Third Cinema (Spanish: Tercer Cine) is a Latin American film movement that started in the 1960s-70s which decries neocolonialism, the capitalist system, and the Hollywood model of cinema as mere entertainment to make money. The term was coined in the manifesto Towards a Third Cinema, written in the late 1960s by Argentine filmmakers Fernando Solanas and Octavio Getino, members of the Grupo Cine Liberación. Published in 1969 in the cinema journal Tricontinental by the OSPAAAL (Organization of Solidarity with the People of Asia, Africa and Latin America [1]), Towards a Third Cinema started with a quote by anti-colonialist writer Frantz Fanon: ""...we must discuss, we must invent..."
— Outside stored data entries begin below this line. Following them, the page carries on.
      81 -47.5708      82 -47.5747      83 -47.5853      84 -47.5657      85 -47.5853
```

The point-charge model gives +0.100 eV for the images. Beyond 5.45 Å the 52 far atoms' potentials differ from the model's by +0.012 V, with a scatter of 0.082 V. So E_corr = 0.100 − (+1)(0.012) = +0.088 eV.

E_defect − E_perfect = −1417.4105 − (−1409.9047) = −7.506 eV.

With the second sampling of k the same atoms gave this.

```
   1 F= -.14173993E+04 E0= -.14173993E+04  d E =-.935181E-32
```

There the difference is −1417.3993 − (−1409.8923) = −7.507 eV. The error bar is √(0.001² + 0.082² + 0.001²), which is rounded to 0.08 eV.

Against the pure elements, with E_F = 0, E_f = −7.506 + (0.088) − (−3.410) + (+1)(3.355) = −0.65 ± 0.08 eV. It becomes −0.65 − (−0.29) = −0.37 eV when fixed by the rival phases.

##### Charge 0

VASP printed this energy after each step of the relaxation, in eV, and then these last iterations.

```
   1 F= -.14116717E+04 E0= -.14116717E+04  d E =-.190923E-28  mag=     1.0000
   1 F= -.14115748E+04 E0= -.14115748E+04  d E =-.141157E+04  mag=     1.0000
   2 F= -.14120316E+04 E0= -.14120316E+04  d E =-.141203E+04  mag=     1.0000
   3 F= -.14124853E+04 E0= -.14124853E+04  d E =-.141249E+04  mag=     1.0000
   4 F= -.14125223E+04 E0= -.14125223E+04  d E =-.141252E+04  mag=     1.0000
   5 F= -.14127180E+04 E0= -.14127180E+04  d E =-.141272E+04  mag=     1.0000
   6 F= -.14127828E+04 E0= -.14127828E+04  d E =-.141278E+04  mag=     1.0000
   7 F= -.14128547E+04 E0= -.14128547E+04  d E =-.141285E+04  mag=     1.0000
   8 F= -.14128977E+04 E0= -.14128977E+04  d E =-.141290E+04  mag=     1.0000
   9 F= -.14129408E+04 E0= -.14129408E+04  d E =-.141294E+04  mag=     1.0000
  10 F= -.14129531E+04 E0= -.14129531E+04  d E =-.141295E+04  mag=     1.0000
  11 F= -.14129746E+04 E0= -.14129746E+04  d E =-.141297E+04  mag=     1.0000
  12 F= -.14129677E+04 E0= -.14129677E+04  d E =-.141297E+04  mag=     1.0000
  13 F= -.14129905E+04 E0= -.14129905E+04  d E =-.141299E+04  mag=     1.0000
  14 F= -.14129900E+04 E0= -.14129900E+04  d E =-.141299E+04  mag=     1.0000
  15 F= -.14129982E+04 E0= -.14129982E+04  d E =-.141300E+04  mag=     1.0000
  16 F= -.14129959E+04 E0= -.14129959E+04  d E =-.141300E+04  mag=     1.0000
  17 F= -.14129972E+04 E0= -.14129972E+04  d E =-.141300E+04  mag=     1.0000
  18 F= -.14119537E+04 E0= -.14119537E+04  d E =-.141195E+04  mag=     1.0000
  19 F= -.14129934E+04 E0= -.14129934E+04  d E =-.141299E+04  mag=     1.0000
  20 F= -.14129897E+04 E0= -.14129897E+04  d E =-.141299E+04  mag=     1.0000
  21 F= -.14129965E+04 E0= -.14129965E+04  d E =-.141300E+04  mag=     1.0000
  22 F= -.14129972E+04 E0= -.14129972E+04  d E =-.141300E+04  mag=     1.0000
   1 F= -.14129978E+04 E0= -.14129978E+04  d E =-.581240E-16  mag=     1.0000

       N       E                     dE             d eps       ncg     rms          rms(c)
DAV:   1    -0.141299781916E+04   -0.14130E+04   -0.76001E-05   608   0.158E-02    0.104E-02
DAV:   2    -0.141299782212E+04   -0.29620E-05   -0.20576E-05   560   0.824E-03    0.718E-03
DAV:   3    -0.141299782241E+04   -0.28851E-06   -0.70253E-06   560   0.471E-03
   1 F= -.14129978E+04 E0= -.14129978E+04  d E =-.581240E-16  mag=     1.0000

  free  energy   TOTEN  =     -1412.99782241 eV
  energy  without entropy=    -1412.99782241  energy(sigma->0) =    -1412.99782241
```

It has 1 electron more than the nominal charges would give. It started from PET-MAD's structure, with the bonds round one or two ions bent to hold the extra charge, slightly shaken. In 24 steps F fell by 1.33 eV, E0 ended at −1412.9978 eV, and the largest force ended at 0.115 eV/Å. The cell's moment is 1.00 μB. The relaxation and the second sampling of k took 71 min of wall time on 16 CPU cores.

Its atoms are H 1, F 2 to 13, S 14 to 61, Sb 62 to 73 and W 74 to 85. These are the relaxed atoms nearest to the defect, and any others that moved far or hold much spin, with the moments that VASP found in their spheres.

| Atom | From the defect (Å) | Offset x, y, z (Å) | Moved (Å) | Moment (μB) |
|---|---|---|---|---|
| H1 (the defect's) | 0.00 | 0.00 0.00 0.00 |  | 0.00 |
| S40 | 1.35 | 0.73 0.71 −0.88 | 0.92 | 0.08 |
| F2 | 2.16 | −0.38 −0.25 2.11 | 0.09 | 0.00 |
| S28 | 2.80 | −1.84 −1.82 −1.09 | 0.19 | 0.00 |
| Sb69 | 2.83 | 1.19 2.44 0.81 | 0.23 | 0.02 |
| S31 | 3.05 | 1.78 −1.88 −1.61 | 0.81 | 0.35 |
| F4 | 3.27 | 2.47 −0.29 2.12 | 0.05 | 0.00 |
| S30 | 3.40 | −1.77 2.75 0.95 | 0.12 | 0.01 |
| Sb67 | 3.42 | 1.07 −2.64 1.90 | 0.06 | 0.00 |
| S45 | 3.60 | −1.64 −3.18 0.45 | 0.13 | 0.00 |
| F10 | 3.69 | −3.01 −0.29 2.11 | 0.04 | 0.00 |
| Sb68 | 3.97 | −1.68 −0.36 3.57 | 0.05 | 0.00 |
| S52 | 4.18 | 3.63 −1.80 −1.02 | 0.20 | 0.12 |
| S55 | 4.25 | −3.86 −1.28 −1.21 | 0.10 | 0.00 |
| S54 | 4.57 | 3.77 2.51 0.65 | 0.32 | 0.00 |

VASP's levels round the last filled one were these, in eV.

```
 spin component 1
 k-point     1 :       0.1880    0.1870   -0.4580
  band No.  band energies     occupation
    248       3.1848      1.00000
    249       3.3457      1.00000
    250       3.3904      1.00000
    251       3.4594      1.00000
    252       3.5090      1.00000
    253       3.7982      1.00000
    254       5.6842      0.00000
    255       5.7356      0.00000
    256       5.7525      0.00000
    257       5.7913      0.00000
    258       5.8186      0.00000
    259       5.8721      0.00000
 spin component 2
 k-point     1 :       0.1880    0.1870   -0.4580
  band No.  band energies     occupation
    247       3.1770      1.00000
    248       3.1934      1.00000
    249       3.3624      1.00000
    250       3.3957      1.00000
    251       3.4638      1.00000
    252       3.5160      1.00000
    253       4.7797      0.00000
    254       5.6879      0.00000
    255       5.7394      0.00000
    256       5.7553      0.00000
    257       5.7947      0.00000
    258       5.8319      0.00000
```

The mean potential at the atoms differs from the perfect cell's so that −0.019 eV is added to each, and the perfect cell's highest filled level, 3.543 eV, is taken away. The shares are from VASP's projections on the atoms.

| Spin | Band | Level (eV) | Filling | Atoms spanned | Largest shares |
|---|---|---|---|---|---|
| up | 253 | 0.24 | 1.00 | 5.3 | S31 34%, S40 19%, S52 16% |
| up | 254 | 2.12 | 0.00 | 33.3 | W85 6%, W83 6%, W74 6% |
| down | 252 | −0.05 | 1.00 | 31.2 | S17 6%, S14 6%, W75 5% |
| down | 253 | 1.22 | 0.00 | 3.6 | S31 48%, S52 18%, S40 11% |

E_defect − E_perfect = −1412.9978 − (−1409.9047) = −3.093 eV.

With the second sampling of k the same atoms gave this.

```
   1 F= -.14129876E+04 E0= -.14129876E+04  d E =-.648168E-17  mag=     1.0000
```

There the difference is −1412.9876 − (−1409.8923) = −3.095 eV. The error bar is √(0.002² + 0.006²), which is rounded to 0.01 eV.

Against the pure elements, with E_F = 0, E_f = −3.093 − (−3.410) = 0.32 ± 0.01 eV. It becomes 0.32 − (−0.29) = 0.60 eV when fixed by the rival phases.

##### Charge −1

VASP printed this energy after each step of the relaxation, in eV, and then these last iterations.

```
   1 F= -.14053829E+04 E0= -.14053829E+04  d E =-.700395E-04  mag=    -0.0013
   1 F= -.14061310E+04 E0= -.14061310E+04  d E =-.140613E+04  mag=    -0.0000
   2 F= -.14064026E+04 E0= -.14064026E+04  d E =-.140640E+04  mag=     0.0000
   3 F= -.14071373E+04 E0= -.14071373E+04  d E =-.140714E+04  mag=     0.0000
   4 F= -.14076256E+04 E0= -.14076256E+04  d E =-.140763E+04  mag=     0.0000
   5 F= -.14078050E+04 E0= -.14078050E+04  d E =-.140781E+04  mag=    -0.0000
   6 F= -.14078985E+04 E0= -.14078985E+04  d E =-.140790E+04  mag=     0.0000
   7 F= -.14081137E+04 E0= -.14081137E+04  d E =-.140811E+04  mag=     0.0000
   8 F= -.14082182E+04 E0= -.14082182E+04  d E =-.140822E+04  mag=    -0.0000
   9 F= -.14082702E+04 E0= -.14082702E+04  d E =-.140827E+04  mag=    -0.0000
  10 F= -.14083094E+04 E0= -.14083094E+04  d E =-.140831E+04  mag=    -0.0000
  11 F= -.14083435E+04 E0= -.14083435E+04  d E =-.140834E+04  mag=     0.0000
  12 F= -.14083498E+04 E0= -.14083498E+04  d E =-.140835E+04  mag=     0.0000
  13 F= -.14083655E+04 E0= -.14083655E+04  d E =-.140837E+04  mag=     0.0000
  14 F= -.14083721E+04 E0= -.14083721E+04  d E =-.140837E+04  mag=    -0.0000
  15 F= -.14083900E+04 E0= -.14083900E+04  d E =-.140839E+04  mag=    -0.0000
  16 F= -.14083944E+04 E0= -.14083944E+04  d E =-.140839E+04  mag=     0.0000
  17 F= -.14084039E+04 E0= -.14084039E+04  d E =-.140840E+04  mag=     0.0000
  18 F= -.14081233E+04 E0= -.14081233E+04  d E =-.140812E+04  mag=     0.0000
  19 F= -.14084160E+04 E0= -.14084160E+04  d E =-.140842E+04  mag=    -0.0000
  20 F= -.14084229E+04 E0= -.14084229E+04  d E =-.140842E+04  mag=    -0.0000
  21 F= -.14084192E+04 E0= -.14084192E+04  d E =-.140842E+04  mag=    -0.0000
  22 F= -.14084079E+04 E0= -.14084079E+04  d E =-.140841E+04  mag=    -0.0000
  23 F= -.14084367E+04 E0= -.14084367E+04  d E =-.140844E+04  mag=     0.0000
  24 F= -.14084396E+04 E0= -.14084396E+04  d E =-.140844E+04  mag=    -0.0000
  25 F= -.14084414E+04 E0= -.14084414E+04  d E =-.140844E+04  mag=    -0.0000
  26 F= -.14084330E+04 E0= -.14084330E+04  d E =-.140843E+04  mag=    -0.0000
  27 F= -.14084445E+04 E0= -.14084445E+04  d E =-.140844E+04  mag=     0.0000
  28 F= -.14084457E+04 E0= -.14084457E+04  d E =-.140845E+04  mag=     0.0000
  29 F= -.14082919E+04 E0= -.14082919E+04  d E =-.140829E+04  mag=     0.0000
  30 F= -.14084445E+04 E0= -.14084445E+04  d E =-.140844E+04  mag=    -0.0000
  31 F= -.14084382E+04 E0= -.14084382E+04  d E =-.140844E+04  mag=    -0.0000
  32 F= -.14084487E+04 E0= -.14084487E+04  d E =-.140845E+04  mag=     0.0000
  33 F= -.14084472E+04 E0= -.14084472E+04  d E =-.140845E+04  mag=     0.0000
  34 F= -.14084524E+04 E0= -.14084524E+04  d E =-.140845E+04  mag=    -0.0000
  35 F= -.14084523E+04 E0= -.14084523E+04  d E =-.140845E+04  mag=    -0.0000
   1 F= -.14084543E+04 E0= -.14084543E+04  d E =-.247580E-27  mag=     0.0000

       N       E                     dE             d eps       ncg     rms          rms(c)
DAV:   1    -0.140845430911E+04   -0.14085E+04   -0.36514E-04   608   0.332E-02    0.297E-02
DAV:   2    -0.140845431926E+04   -0.10151E-04   -0.12703E-04   560   0.208E-02    0.175E-02
DAV:   3    -0.140845432328E+04   -0.40169E-05   -0.45097E-05   548   0.108E-02
   1 F= -.14084543E+04 E0= -.14084543E+04  d E =-.247580E-27  mag=     0.0000

  free  energy   TOTEN  =     -1408.45432328 eV
  energy  without entropy=    -1408.45432328  energy(sigma->0) =    -1408.45432328
```

It has 2 electrons more than the nominal charges would give. It started from PET-MAD's structure, with the bonds round one or two ions bent to hold the extra charge, slightly shaken. In 37 steps F fell by 3.07 eV, E0 ended at −1408.4543 eV, and the largest force ended at 0.090 eV/Å. The cell's moment is 0.00 μB. The relaxation and the second sampling of k took 133 min of wall time on 16 CPU cores.

Its atoms are H 1, F 2 to 13, S 14 to 61, Sb 62 to 73 and W 74 to 85. These are the relaxed atoms nearest to the defect, and any others that moved far or hold much spin, with the moments that VASP found in their spheres.

| Atom | From the defect (Å) | Offset x, y, z (Å) | Moved (Å) | Moment (μB) |
|---|---|---|---|---|
| H1 (the defect's) | 0.00 | 0.00 0.00 0.00 |  | 0.00 |
| S40 | 1.35 | 0.13 1.12 −0.75 | 0.54 | 0.00 |
| S31 | 2.49 | 0.56 −2.12 −1.19 | 1.21 | 0.00 |
| F2 | 2.76 | −1.26 0.01 2.46 | 0.17 | 0.00 |
| Sb69 | 2.88 | 0.24 2.64 1.12 | 0.27 | 0.00 |
| S52 | 2.93 | 2.40 −1.58 −0.59 | 0.46 | 0.00 |
| F4 | 2.96 | 1.55 −0.02 2.52 | 0.09 | 0.00 |
| S28 | 3.13 | −2.66 −1.51 −0.65 | 0.05 | 0.00 |
| Sb67 | 3.30 | 0.17 −2.44 2.21 | 0.16 | 0.00 |
| S45 | 3.96 | −2.54 −2.93 0.83 | 0.06 | 0.00 |
| S30 | 4.15 | −2.70 2.89 1.26 | 0.10 | 0.00 |
| S21 | 4.23 | 2.85 −2.98 0.93 | 0.20 | 0.00 |
| S54 | 4.23 | 2.85 2.88 1.23 | 0.09 | 0.00 |
| S27 | 4.35 | −1.01 −1.41 −3.99 | 0.03 | 0.00 |
| S43 | 4.47 | 0.06 4.42 −0.64 | 0.31 | 0.00 |

VASP's levels round the last filled one were these, in eV. The second spin's were the same.

```
 spin component 1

Beside the Argentine Grupo Cine Liberación, Tercer Cine included Raymundo Gleyzer's Cine de la Base, the Brazilian Cinema Nôvo, the Cuban revolutionary cinema and the Bolivian film director Jorge Sanjinés [2].
A Brazilian political filmmaker named Glauber Rocha began to denounce Cinema Novo, Neorealism, and Nouvelle Vague's influences and declared that the Third World revolution would overturn not only Hollywood but also European authorship. This included the work of Sergei Eisenstein, Jean-Luc-Godard, and Roberto Rossellini. He echoed the views in the manifestos "imperfect cinema" and "Third Cinema" to support his ideas.
First generation African filmmaker Med Hondo became one of the strongest advocates for Africa's version of Third Cinema. He was a forceful supporter of African films reflecting popular political struggles and cultural differences. Hondo and his supporters continued this unique approach to African political filmmaking through the 1970's. [3]
Solanas and Getino's manifesto considers 'First Cinema' to be the Hollywood production model that promulgates bourgeois values to a passive audience through escapist spectacle and individual characters. 'Second Cinema' is the European art film, which rejects Hollywood conventions but is centred on the individual expression of the auteur director. Third Cinema rejects the view of cinema as a vehicle for personal expression, seeing the director instead as part of a collective; it appeals to the masses by presenting the truth and inspiring revolutionary activism. Solanas and Getino argue that traditional exhibition models also need to be avoided: the films should be screened clandestinely, both in order to avoid censorship and commercial networks, but also so that the viewer must take a risk to see them.[4]